Please don't call James Bulger "Jamie".

Daily Referendum said...

Every single one of my mates and work mates think that Britain is broken. Do you live in the same country as us? I don't know anyone who doesn't say that they would emigrate if it was possible.

Labour can fudge statistics, but they can't fudge real life.

Anonymous said...

emigration is possible. whats stopping you?

SEO被リンク said...

Emigration? Where are you going?

Cardinal Richelieu's mole said...

Oh joy! Yes! Let us pretend its not broken at all. Life is both easier and more pleasant that way and there is no need for politicians to worry us by confronting the issues that matter.

I have never lived in a time when so many people express such extensive despair. This is frequently manifested in the notion of emigrating, just as Daily Referendum alludes above. What is stopping me emigrating mostly is the currency rate of exchange. I have, however, learned another language in the last couple of years in preparation.

Cameron may well regret his words in due time, but we will regret more ignoring and choosing politicians who ignore that to which his words refer.

Bernard Salmon said...

Daily Referendum: it would help if you could set out what you mean when you say Britain is broken. What does 'Broken Britain' actually mean in practice? I would say Britain is a long way from being similar to countries such as Somalia or Afghanistan, both of which could justifiably be said to be 'broken'. Is 'Broken Britain' anything more than clever marketing speak designed to play on people's fears, without offering any concrete solutions as to how things can be improved? No-one is saying the UK doesn't have problems, but to say it is 'broken' seems to me to be without foundation, unless you can convince me otherwise.

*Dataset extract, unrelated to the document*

Calculated properties

We ran r2SCAN on the (102) surface of SmCu2Si2 in I4/mmm and found that its electron work function is 3.54 eV. When Ge2Si in P-42m, tetragonal is calculated with HSE06 with spin-orbit coupling, the minimum direct gap minus fundamental gap from HSE06 with spin-orbit coupling is 0.06 eV and the HSE06 band gap reduction due to spin-orbit coupling is 0.08 eV. We ran r2SCAN on the (0001) surface of Mg2Ti4N3 in R-3m and found that its surface formation energy is 0.87 J/m². When Be4PoSe3 in I-42m, tetragonal is calculated with r2SCAN+rVV10, the shear modulus is 50 GPa and the Young's modulus E is 122 GPa. When the (100) face of V3O in P2_1/m, monoclinic is calculated with r2SCAN, the surface formation energy is 1.77 J/m². When ilmenite-type CaSnO3 (ion: Cu, by: interstitial, directions: 1) is calculated with r2SCAN (on a learned potential's structures, which DFT didn't relax again where its forces were small, with any size correction from that potential's own relaxations), the copper interstitial migration energy along the most favorable pathway is 1.73 eV. We ran r2SCAN+rVV10 on Ca20PbHgSn6As6Se18 in P-3m1 and found that its heat of formation is -1.74 eV atom⁻¹. We ran r2SCAN on KMg3SbTe2 in P63mc and found that its net magnetization is 0.00 Bohr magnetons per atom. When LaRuIrSi2 in P4/nmm, tetragonal is calculated with r2SCAN, the bulk modulus B is 164 GPa. When MgGe28MoTe6Se24 in P1 is calculated with r2SCAN, the bulk modulus B is 24 GPa. Experimentally, AlP (F-43m) has a bulk modulus of 95 GPa. When AlP in P4_2/mnm, tetragonal is calculated with r2SCAN+rVV10, the bulk modulus B is 83 GPa. In the lab, Ta (phase not stated) shows a mean surface energy of 2.5 J/m² (at melting point). When the (211) face of β-Ta in P4_2/mnm, tetragonal is calculated with r2SCAN, the surface formation energy is 2.89 J/m². When Cd6GeTe8 in Imm2 is calculated with r2SCAN+rVV10, the volumetric mass density is 5.73 g/cm^3, the energy above the convex hull of competing phases is 56 meV per atom and the crystal binding energy relative to isolated atoms is 2.50 eV atom⁻¹. We ran r2SCAN on MgNb2CO2 in P-3m1, trigonal and found that its volume is 10.9 Å3/atom. When Sn on the Sb site (Sn_Sb) in YSb4I15 in P-1, triclinic is calculated with the study of a defect (r2SCAN+rVV10, against HSE06's band edges, with one trapped carrier's self-interaction removed), the E_f(defect) at E_F = (E_V + E_C)/2 for the most favorable chemical potentials is 0.04 eV. We ran r2SCAN+rVV10 on ZnGaAlGeP4 in I-4 and found that its volumetric mass density is 3.73 g/cm^3, its energy above the convex hull of competing phases is 11 meV per atom and its crystal binding energy relative to isolated atoms is 3.78 eV atom⁻¹. We ran the study of a molecule's splitting in DFT (r2SCAN, on a path from the gas that only a learned potential relaxed) on the (10-11) face of PaNiAs in P-6m2, hexagonal (remark: on the Ni side of (10−11)) and found that its E_a(H2(g) dissociative adsorption, r2SCAN) is 0 eV. We ran r2SCAN on Hf5Tl2B8 in P-6m2 and found that its volumetric mass density is 12.05 g/cm^3, its energy above the convex hull of competing phases is 22 meV per atom, its crystal binding energy relative to isolated atoms is 6.54 eV atom⁻¹ and its density of states at the Fermi level is 0.20 per eV per atom. We ran the study of a defect (r2SCAN+rVV10, against HSE06's band edges) on interstitial H in K2PdTe2 in Immm and found that its E_f(defect) at E_F = (E_V + E_C)/2 for the most favorable chemical potentials is 1.73 eV. We ran r2SCAN+U on La16Ni7CrO24F16 in P-1, triclinic and found that its volume is 13.5 Å3/atom. We ran r2SCAN+rVV10 on Cs2Au2SnS4 in Fddd, orthorhombic and found that its net magnetization is 0.00 Bohr magnetons per atom. We ran r2SCAN on Hf2NiGe2PS in P4/nmm, tetragonal and found that its bulk modulus B is 145 GPa. When Cs2NH2 in C2, monoclinic is calculated with r2SCAN+rVV10, the net magnetization is 0.00 Bohr magnetons per atom. We ran HSE06 on Li10Mg9Ta4O24 in P1, triclinic and found that its computed lowest direct bandgap is 5.88 eV.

Cardinal Richelieu's mole said...

@ BS - you ask "Is 'Broken Britain' anything more than clever marketing speak designed to play on people's fears, without offering any concrete solutions as to how things can be improved?"

and the answer seems to be "YES".

See for example http://www.iainduncansmith.org/article.aspx?id=10&ref=136 which states inter alia "I was determined that the Group’s work should be rooted in a deep first-hand knowledge of the problems we were addressing.

Over 18 months we consulted in excess of 2,000 individuals and organisations, held around 3,000 hours of hearings and, through YouGov, accessed approximately 50,000 demographically selected people on the key issues.

We spoke to drug addicts and people who grew up in broken homes, taking evidence and costing our findings.

Our interim ‘state of the nation’ report Breakdown Britain detailed the nature and extent of social breakdown, and our analysis of its causes. ......[b]In July last year, the Policy Group published our final, 670 page report, Breakthrough Britain, which contained 200 policy proposals. [/b]"
.

Anonymous said...

If Cameron means a socially divided Britain then I agree. We live in a country where only the wealthy can ensure their children can have a first class education. He middle classes can at least ensure their children have a decent education, the 'under class' will need to be satisfied with a sink school. We wonder why we have a divided nation.
Our competitors in Europe and Japan have not made the same mistake.

Bernard Salmon said...

CRM: As I said, nobody is denying that this country does have some very deep-rooted social problems (many of them made worse by the last Tory government), but the question is whether that justifies the rhetoric of 'Broken Britain'. I think we should be sceptical of such sweeping claims.